**WORK INSTRUCTION:** Read the excerpt on the urinalysis sample and the strip search, and say what time limit had been allotted to the applicant.
***** EXCERPT TO READ *****
This accommodation measure was suggested because the Commissioner’s Directive
on urinalysis testing provides that when the sample is collected the officers
must watch the person to ensure that the sample is not altered. The suggested
accommodation would have allowed the applicant to provide the sample in
private, in a washroom, and to defecate at the same time if necessary. When
questioned about this, the officers said, however, that they did not remember
explaining to the applicant why they were giving him the opportunity to submit
to a strip search, saying they thought that he could make that inference on his
own.
[7]
The
applicant refused the offer of a strip search, saying that he would not be able
to submit to one without defecating. Instead, he asked the officers if he could
go to the washroom and bring back a urine sample, but they denied that request.
It was at that point that he left the room he was in with the officers, even
before the allotted two-hour time limit had expired, without providing the
urine sample as requested.
***** DATASET SECTION *****
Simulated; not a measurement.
{"formula": "BaCu2MnCl8", "space_group": "C2/m", "property": "band gap", "method": {"name": "HSE06, without phonons or spin–orbit coupling", "program": "dft", "known_error": "In our tests on 44 magnetic insulators of 3d metals, HSE06 missed the measured gap, mostly an edge of absorption, by 0.7 eV on average, and was usually too wide."}, "notes": ["The least direct gap is taken within one spin.", "HSE06 can hold up moments and open a false gap in a compound that is really a metal, as many with one d electron or a mixed valence are.", "Coordinates of k are in the reciprocal axes of the conventional cell.", "The remaining notes are on the crystal's structure and ground state.", "r²SCAN binds monovalent Cu in halides too weakly against divalent Cu and the metal, by 0.3 to 0.5 eV for each Cu atom in our tests against measurement. So it makes the real CuCl, CuBr and CuI unstable, and halides with less Cu too stable.", "r²SCAN+U+rVV10 can choose the wrong magnetic order, or give one to a crystal that really has none."], "caution": "The crystal's structure or ground state is in some doubt; see the notes after the results.", "values": {"band_gap_eV": 1.48, "gap_type": "indirect", "valence_top_at": "zone-boundary point k = (1, 0, −0.5)", "conduction_bottom_at": "zone-boundary point k = (0, 0, 0.5)", "least_direct_gap_eV": 1.61, "least_direct_gap_at": "zone-boundary point k = (0, 0, 0.5)", "sizes_of_the_largest_moments_within_atomic_spheres_μB": {"Mn": 4.4, "Cu": 0.66}}, "structure": {"cell": {"a": 9.332, "b": 7.194, "c": 9.074, "beta": 92.15}, "sites": [["Ba", "2a", 0, 0, 0], ["Cu", "4i", 0.3639, 0, 0.7217], ["Mn", "2c", 0, 0, 0.5], ["Cl", "4i", 0.2612, 0, 0.501], ["Cl", "4i", 0.3244, 0, 0.9601], ["Cl", "8j", -0.0003, 0.2329, 0.7095]], "relaxed_in": "r²SCAN+U+rVV10 (U = 1.7 eV on Mn)", "starting_structure": "a calculated one from the Alexandria database"}, "ground_state": {"method": "r²SCAN+U+rVV10", "program": "dft", "energy_above_hull_meV_per_atom": 93, "band_gap_eV": 0.15, "magnetic_order": "ferrimagnetic", "kind_of_order_is_decided_in_this_method": false}, "notes_on_the_results": {"notes": ["Both edges belong to the majority spin.", "The remaining notes are on the crystal's structure and ground state.", "The magnetic order is undecided, since the lowest states are too close to rank with confidence.", "The gap depends on the order: in r²SCAN+U+rVV10 and on the same k-points, another state, with opposed spins and no net moment, has a gap that is 0.05 eV wider."]}, "run_times": {"this_property": ["HSE06 single point with band energies, 2 runs (12 atoms, 30 k-points, bands at 5 k-points, spin-polarised): 60 s each on 16 vCPUs (Intel Xeon)."]}}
*****
**EXERCISE RESULT:** Two hours.